**AIM OF THE TASK**
How many lines in this data contain the string "under"? Reply with the number only.

**EXCERPTED RECORDS**
HfZr3O8 (Cm)

HfZr3O8 was modelled from HfTi3O8 (Cm; itself made from TiO2 by substitution) by replacing Ti by Zr.

The geometry is from PBEsol (GPAW, 800 eV cutoff) under symmetry constraints. Single-point runs followed with the hybrid HSE06 (VASP) and r2SCAN (VASP). Values from the machine-learned potential MACE-MPA-0+D3(BJ) follow a separate relaxation.

Computing times, on virtual CPUs of a shared server
Method | k-points | One run
PBEsol (GPAW) | 7×7×4 | 6.8 min on 8 CPUs
r2SCAN (VASP) | 7×7×4 | not given
HSE06 (VASP) | 4×4×2 | not given
MACE-MPA-0+D3(BJ) | n/a | under 1 s on 1 CPU
One run is the wall time to compute the 12-atom cell from scratch, at fixed geometry with those k-points, plus any analysis of its bands, orbitals and charges, which differs between methods.

In PBEsol, the conduction edge lies off the points of symmetry and was only roughly located, which at times puts the electron mass 10% or more off.

Monoclinic, Cm (No. 8), with a = 13.164 Å, b = 3.969 Å, c = 7.000 Å, β = 107.1°
O 2a (0.0590, 0, 0.379), 2a (0.6432, 0, 0.709), 2a (0.1302, 0, 0.004), 2a (0.9413, 0, 0.623), 2a (0.7397, 0, 0.354), 2a (0.8704, 0, 0.997), 2a (0.2600, 0, 0.648), 2a (0.3560, 0, 0.291)
Zr 2a (0.8073, 0, 0.713), 2a (0.1927, 0, 0.286), 2a (0.8984, 0, 0.290)
Hf 2a (0.1018, 0, 0.708)

Hf has 6 O at 1.99 to 2.24 Å; Zr has 6 O at 1.90 to 2.43 Å.

Property | Method and value
Band gap (eV) | PBEsol gives 4.47, HSE06 gives 6.16, r2SCAN gives 5.06
Formation energy (eV/atom) | PBEsol gives −3.463, MACE-MPA-0+D3(BJ) gives −3.543
Volume per atom (Å³) | PBEsol gives 14.56, MACE-MPA-0+D3(BJ) gives 15.05
Bulk modulus (GPa) | MACE-MPA-0+D3(BJ) gives 157
Harmonic-mean electron mass (m_e) | PBEsol gives 2.383

In PBEsol the gap is indirect; the valence edge is mainly O p; the conduction edge is mainly Zr d.

At 0 K, MACE-MPA-0+D3(BJ) finds no imaginary vibration in a supercell of 48 atoms.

**FINAL ANSWER**
2